For their ambitious new plan, they needed an even bigger crew. Luckily, their original search had caught the attention of other groups within the CMS collaboration. The California Institute of Technology and Laboratoire Leprince-Ringuet joined shortly afterward.
With new people came new ideas. Two graduate students from Caltech and LLR who specialized in machine-learning algorithms started developing a framework to use to improve their sensitivity.
After nine months of reworking their original ideas into a more sophisticated analysis, they were confident that this time they would have the sensitivity they needed. The next step was convincing the larger CMS collaboration.
“When you want to claim the discovery of something new, your colleagues are extra stringent in how they review your analysis,” Weber says. “They want to make sure that there is nothing anyone could doubt.”
Following several stages of back-and-forth with their group of conveners and then an external analysis review committee, Weber and his colleagues finally got the go-ahead to unblind the data. A few hours later, they saw the signal. After the initial wave of relief, they immediately started preparing themselves for the final stages of review.
“We were looking at our unblinded data and thinking, ‘OK, what could people criticize? What questions will they ask?’”
The analysis team knew that having good results wasn’t the end of the journey and that they would need to defend their tidy paper to both their analysis review committee and then potentially hundreds of other CMS scientists through a process called “collaboration-wide review.”

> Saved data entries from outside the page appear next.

DFT results

formula	space group	experiment	method	calculated VBM–CBM gap [eV]
ScRhB	P-62m	-	r2SCAN	0.00
Ga3 Hg2 In1 Te8	P-4	-	DD-r²SCANH with spin-orbit coupling	1.29
Mn1 O6 Pb2 Si1	C2/c	-	r²SCAN+U	1.90
BeGaAlTe4	I-4	-	r²SCAN+rVV10	1.27
Cu3 Se2 Tl1	P-3m1	-	r²SCANh	1.54
Li5 O13 Tc3	P2_1	-	DD-r²SCANH with spin-orbit coupling	3.49
Ge2 In1 Li3 Zn1	R3m	-	HSE06	0.18
zinc manganite (ZnMn2O4)	I4_1/a	ZnMn2O4 (spinel, I41/amd): band gap = 1.7 eV (p-type)	r2SCAN	0.82
HfGeF8	P42/m	-	HSE06	8.68
Cu2 O3 Ti1	C2/m	-	HSE06	2.49
L12 TaCo3	Pm-3m	-	r2SCAN	0.00
Be2 H9 Nb1	P1	-	PBE0	4.31
palladium(II) sulfate (PdSO4)	C2/c	-	r2SCAN	1.47
Cu2FeSnS4	Pmn21	Cu2FeSnS4 (I-42m): band gap = 1.3 eV	r2SCAN	0.51
K2 Pt1 Te2	Immm	-	an optimally tuned hybrid with spin-orbit coupling	1.74
Au1 N6 Na3	P-3m1	-	HSE06	1.15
Calculations on monoclinic MgAg2SiTeS3 in Cm with PET-MAD-S 1.6+D3(BJ) (machine-learned potential) yield a K0 of 56 GPa.

Calculations on rhombohedral Sr4Pt2Pd in R-3m with PET-OMat-S (machine-learned potential) yield a K0 of 39 GPa.

Calculations on orthorhombic W5Ag3 in Immm with PET-OMat-S (machine-learned potential) yield a K0 of 203 GPa.

Calculations on tetragonal V7Ge in I4/mmm with PET-MAD-S 1.6 (machine-learned potential) yield a K0 of 170 GPa.

With r²SCAN, we obtain for orthorhombic ZrRuCoAl in Imm2 a K0 of 193 GPa.

With GGA-PBEsol, we obtain for cubic HfIrCoIn in F-43m a K0 of 193 GPa.

Calculations on cubic ScAgZn2 in F-43m with PET-OMat-S (machine-learned potential) yield a K0 of 83 GPa.

Calculations on orthorhombic Ba3Sr5S8 in Amm2 with MACE-MPA-0 (machine-learned potential) yield a K0 of 43 GPa.

With PET-OMAD-S (machine-learned potential), we obtain for monoclinic V7Mo2 in C2/m a K0 of 183 GPa.

Calculations on monoclinic HfZr3S6Se2 in Cm with rVV10 yield a K0 of 38 GPa.

With MACE-MPA-0+D3(BJ) (machine-learned potential), we obtain for Ca4Bi4O8I3Br in Cm a K0 of 54 GPa.

With GGA-PBEsol, we obtain for BeOsSi in I4mm a K0 of 254 GPa.

Calculations on tetragonal HfTiAg10 in I4/mmm with r²SCAN yield a K0 of 108 GPa.

Calculations on monoclinic SrAu2Sn2 in P2_1/m with PET-OMat-S (machine-learned potential) yield a K0 of 58 GPa.

Calculations on rhombohedral Rb2AuCl in R-3m with PET-MAD-S 1.6 (machine-learned potential) yield a K0 of 13 GPa.

Calculations on trigonal Pd2Au7 in P-31m with PET-OMAD-S (machine-learned potential) yield a K0 of 171 GPa.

Computed values

We ran DD-PBE0 on HSE06 geometries on a Cu dopant on a Si site in alpha-quartz silicon dioxide (charge 0, spin 3/2, about C2 symmetry, nucleus: Si with 4 O at 1.61 to 1.63 Å, 3.11 Å from the atom with the most spin, mean of 2 alike, the higher in isotropic coupling's size of 2 such) and found that its Voronoi atomic spin population ρ is 0.003 electrons.
When a Sc interstitial in elemental silicon (charge +1, spin 1, about C3v symmetry, nucleus: Si with 4 Si at 2.35 to 2.48 Å and 1 Sc at 2.77 Å, 2.77 Å from the atom with the most spin, mean of 3 alike) is calculated with PBEsol on HSE06 geometries (remark: the ground state is unsure), the Voronoi atomic spin population ρ is 0.062 electrons.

An O atom (of a hydroxyl; neighbours Zn at 2.01 Å (which has 5 O), In at 2.14 Å (5 O); H at 0.979 Å; 0.98 Å from the defect) at an O vacancy holding two H (charge +2; as one H on metal and a hydroxyl; the missing O was bonded to 2 In and 1 Ga; nearest metals Ga at 1.8 Å, In at 2.4 Å, Zn at 2.9 Å, In at 3.0 Å and In at 3.7 Å) in a-InGaZnO<sub>4</sub> cooled at a rate of 270 × 10¹² K/s was studied in LAK ΔSCF on r2SCAN geometries (remark: a learned potential made the glass; without the cell's charged background, about 0.2 eV higher per unit of positive charge), where its O 1s chemical shift in binding energy, referenced to the average of all O sites in the defect-free film equals 1.35 eV.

Calculated properties

Compound & Case & Functional & Remark & Result \\
\hline
amorphous InGaZnO4 (cooled at 270 K/ps) & O atom (bonded to 2 In and 1 Ga; to 2 In, 1 Ga and 1 Zn without the defect; 3.37 Å from the defect) at an O vacancy (charge +2; the missing O was bonded to 2 In and 1 Ga; nearest metals Ga at 2.1 Å, In at 2.4 Å, In at 2.8 Å, Ga at 3.5 Å and In at 3.8 Å) & DFT-r2SCAN & not checked against measurements; a learned potential made the glass; includes a lasting rearrangement of the glass; without the cell's charged background, about 0.2 eV higher per unit of positive charge; with the core hole its sign may differ & initial-state O 1s binding-energy shift (relative to its element's mean in the defect-free film) 0.35 eV; initial-state O 1s binding-energy shift (relative to the same atom without the defect) 0.49 eV \\
Si2H6 adsorbed on bare α-quartz SiO2(0001), closed by siloxane bridges & coverage 0.70 per nm², intact & rev-vdW-DF2//r2SCAN+rVV10 & not checked against measurements & adsorption energy (negative if bound) -0.23 eV \\
interstitial O$_2$ in a-InGaZnO with In:Ga:Zn = 1:1:4 & averaged over void-adjacent sites & HSE06 (relaxed in HSE06) & a learned potential made the glass; not checked against measurements, and a related check on crystals missed & effective correlation energy U 0.49 eV \\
Simulation summary

With WC, we obtain for tetragonal Y2AsN (#123) (at p = 10 GPa) (remark: without LO-TO splitting) a highest phonon wavenumber at q = 0 (without LO–TO splitting) of 331 cm-1.
With PBEsol, we obtain for SrMgZn2Al2 (P-3m1) a density of states within about 0.2 eV of the Fermi energy of 0.398 states/eV per atom, a Drude plasma energy ħω_p averaged over directions of 4.906 eV, an intraband plasma energy for polarisation parallel to the basal plane of 5.035 eV, an intraband plasma energy for polarisation parallel to the c axis of 4.636 eV, a ⟨ρλ⟩ (orientational average) of 15.30 10⁻¹⁶ Ω m² and a resistivity–mean free path product in the basal plane of 14.59 10⁻¹⁶ Ω m².
With PET-OMAD-S (machine-learned potential), we obtain for tetragonal Cu2AgZn3 (#123) a volume per atom of 13.2 Å³/atom.
Calculations on trigonal Al3Ir (#164) with SG4 yield a volume per atom of 15.1 Å³/atom.
With r²SCAN, we obtain for tetragonal Ag2RuZr (#123) a ρ0λ along c of 36.41 10⁻¹⁶ Ω m².
Calculations on 1T-hafnium(IV) selenide (at p = 1.5 GPa) with rev-vdW-DF2 yield a volume per atom of 24.0 Å³/atom.
Calculations on Ni2C (I4/mcm) (at 8 GPa) with r²SCAN (remark: without LO-TO splitting) yield a highest phonon wavenumber at q = 0 (without LO–TO splitting) of 443 cm-1.
With PBEsol, we obtain for orthorhombic Al2Zn2Ca (#69) a volume per atom of 18.7 Å³/atom.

“During collaboration-wide review, every member of the CMS collaboration gets a direct message saying, ‘This paper is now in CWR, if you want to send in your comments, click here,’” Klima says.
Because of the team’s intense preparation, they were able to quickly address all the questions and concerns raised by their analysis review committee. But when it came to the collaboration-wide review, a misconception started to emerge.
“We were getting comments from colleagues who are not experts in Standard Model physics,” Weber says. “In our case, we realized that our results allowed for a misleading interpretation that we had not considered.”
They carefully reviewed and responded to every comment and delicately re-worked their paper to address the misconception. After another month of intense review, they were ready for the final reading, after which the CMS Publications Committee submitted the paper to the journal Physical Review Letters in June.
“It feels great, but in a way, I also felt a bit empty afterwards,” Weber says. “It was so much work, and while we know where we want to go next with this analysis, we don’t work with the same urgency as we did during the four months of review.”
As the CMS publications chair, Klima sees every paper before it is submitted to a journal. For him, the most impressive aspect of this 1000-paper milestone is not the quantity, but the quality of the work that goes into every paper and the variety of research topics covered.
“The diversity of the physics is astounding,” Klima says. “We’re doing physics that in the past would have been performed by different accelerators and detectors. Because the LHC accelerator and our experiment are performing so unbelievably well, we can now do it all at CMS.”